- SOURCE DOCUMENT

Signed-off-by: Pavel Emelyanov <xemul@openvz.org>

---

include/linux/pid.h | 16 ++++++++++++++--
include/linux/sched.h | 31 +++++++++++++++++++++++++++++--
kernel/pid.c | 32 +++++++++++++++++---------------
3 files changed, 60 insertions(+), 19 deletions(-)

diff -upr linux-2.6.23-rc1-mm1.orig/include/linux/pid.h linux-2.6.23-rc1-mm1-7/include/linux/pid.h
--- linux-2.6.23-rc1-mm1.orig/include/linux/pid.h 2007-07-26 16:34:45.000000000 +0400
+++ linux-2.6.23-rc1-mm1-7/include/linux/pid.h 2007-07-26 16:36:37.000000000 +0400
@@ -83,17 +92,29 @@ extern void FASTCALL(detach_pid(struct t
extern void FASTCALL(transfer_pid(struct task_struct *old,
struct task_struct *new, enum pid_type));

+struct pid_namespace;
+extern struct pid_namespace init_pid_ns;
+
/*
* look up a PID in the hash table. Must be called with the tasklist_lock
* or rcu_read_lock() held.
+ *
+ * find_pid_ns() finds the pid in the namespace specified
+ * find_pid() find the pid by its global id, i.e. in the init namespace
+ * find_vpid() finr the pid by its virtual id, i.e. in the current namespace
+ *
+ * see also find_task_by_pid() set in include/linux/sched.h
*/
-extern struct pid *FASTCALL(find_pid(int nr));
+extern struct pid *FASTCALL(find_pid_ns(int nr, struct pid_namespace *ns));
+
+#define find_vpid(pid) find_pid_ns(pid, current->nsproxy->pid_ns)
+#define find_pid(pid) find_pid_ns(pid, &init_pid_ns)

/*
* Lookup a PID in the hash table, and return with it's count elevated.

- EXERCISE
According to the comment in the kernel patch, in which namespace does find_pid_ns() find the pid?

- DATA
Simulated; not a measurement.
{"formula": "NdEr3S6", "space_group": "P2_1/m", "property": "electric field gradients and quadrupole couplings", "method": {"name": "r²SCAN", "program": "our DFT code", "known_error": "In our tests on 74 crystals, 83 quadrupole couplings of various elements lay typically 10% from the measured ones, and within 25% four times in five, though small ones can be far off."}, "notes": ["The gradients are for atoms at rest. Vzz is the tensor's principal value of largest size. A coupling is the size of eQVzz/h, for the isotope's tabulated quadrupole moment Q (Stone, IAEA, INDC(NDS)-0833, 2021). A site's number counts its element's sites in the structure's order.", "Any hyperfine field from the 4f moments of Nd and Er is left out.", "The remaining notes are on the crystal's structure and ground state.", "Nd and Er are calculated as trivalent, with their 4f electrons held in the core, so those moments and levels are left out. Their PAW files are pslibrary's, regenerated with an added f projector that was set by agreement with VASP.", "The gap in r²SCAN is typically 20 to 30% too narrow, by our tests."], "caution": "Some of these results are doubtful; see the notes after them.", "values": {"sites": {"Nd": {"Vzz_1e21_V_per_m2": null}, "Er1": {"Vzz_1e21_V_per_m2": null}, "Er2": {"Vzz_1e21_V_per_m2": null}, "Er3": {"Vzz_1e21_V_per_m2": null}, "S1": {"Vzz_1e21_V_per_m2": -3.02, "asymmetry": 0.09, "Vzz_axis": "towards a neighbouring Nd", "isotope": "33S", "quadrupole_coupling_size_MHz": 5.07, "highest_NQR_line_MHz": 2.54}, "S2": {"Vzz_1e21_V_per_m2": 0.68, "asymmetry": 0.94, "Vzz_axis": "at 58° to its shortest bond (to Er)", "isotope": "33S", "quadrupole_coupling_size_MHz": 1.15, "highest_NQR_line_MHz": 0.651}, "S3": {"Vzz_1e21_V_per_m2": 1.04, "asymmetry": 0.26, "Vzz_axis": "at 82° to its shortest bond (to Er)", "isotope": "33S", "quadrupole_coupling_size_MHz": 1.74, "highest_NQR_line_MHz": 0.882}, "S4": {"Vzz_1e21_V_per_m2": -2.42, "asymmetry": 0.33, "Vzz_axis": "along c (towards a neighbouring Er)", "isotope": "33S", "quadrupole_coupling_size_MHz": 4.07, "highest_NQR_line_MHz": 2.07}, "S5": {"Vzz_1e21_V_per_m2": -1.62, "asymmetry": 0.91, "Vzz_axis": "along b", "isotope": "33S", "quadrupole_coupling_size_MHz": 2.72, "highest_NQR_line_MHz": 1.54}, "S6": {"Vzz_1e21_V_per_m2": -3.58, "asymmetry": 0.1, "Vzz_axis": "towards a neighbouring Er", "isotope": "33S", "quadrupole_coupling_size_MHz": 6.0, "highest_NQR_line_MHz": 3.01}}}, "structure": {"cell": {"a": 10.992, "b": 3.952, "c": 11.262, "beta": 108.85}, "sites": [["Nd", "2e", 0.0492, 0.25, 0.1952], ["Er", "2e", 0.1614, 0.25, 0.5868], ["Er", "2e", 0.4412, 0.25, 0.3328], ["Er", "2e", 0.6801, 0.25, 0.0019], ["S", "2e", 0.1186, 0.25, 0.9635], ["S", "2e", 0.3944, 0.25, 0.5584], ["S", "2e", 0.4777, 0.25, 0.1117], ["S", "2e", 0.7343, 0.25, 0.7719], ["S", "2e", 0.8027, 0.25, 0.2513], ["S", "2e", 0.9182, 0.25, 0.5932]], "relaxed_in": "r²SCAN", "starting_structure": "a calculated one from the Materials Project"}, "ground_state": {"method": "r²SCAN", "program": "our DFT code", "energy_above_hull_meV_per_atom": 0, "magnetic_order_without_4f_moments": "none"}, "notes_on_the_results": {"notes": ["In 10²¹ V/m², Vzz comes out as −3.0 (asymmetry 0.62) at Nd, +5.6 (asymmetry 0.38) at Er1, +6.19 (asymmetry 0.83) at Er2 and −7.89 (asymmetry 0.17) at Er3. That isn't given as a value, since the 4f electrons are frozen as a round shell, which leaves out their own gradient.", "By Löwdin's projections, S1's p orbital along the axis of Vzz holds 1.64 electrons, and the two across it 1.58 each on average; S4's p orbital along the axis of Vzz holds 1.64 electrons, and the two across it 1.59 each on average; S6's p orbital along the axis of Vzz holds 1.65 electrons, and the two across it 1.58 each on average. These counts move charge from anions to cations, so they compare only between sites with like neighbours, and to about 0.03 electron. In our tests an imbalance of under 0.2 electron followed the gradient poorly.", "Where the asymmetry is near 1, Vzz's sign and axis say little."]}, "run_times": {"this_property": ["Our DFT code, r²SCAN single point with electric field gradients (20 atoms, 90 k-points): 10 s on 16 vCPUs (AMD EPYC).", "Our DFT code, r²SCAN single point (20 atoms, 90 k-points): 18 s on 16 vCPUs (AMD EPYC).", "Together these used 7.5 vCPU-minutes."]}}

- RESPONSE
It finds the pid in the namespace specified.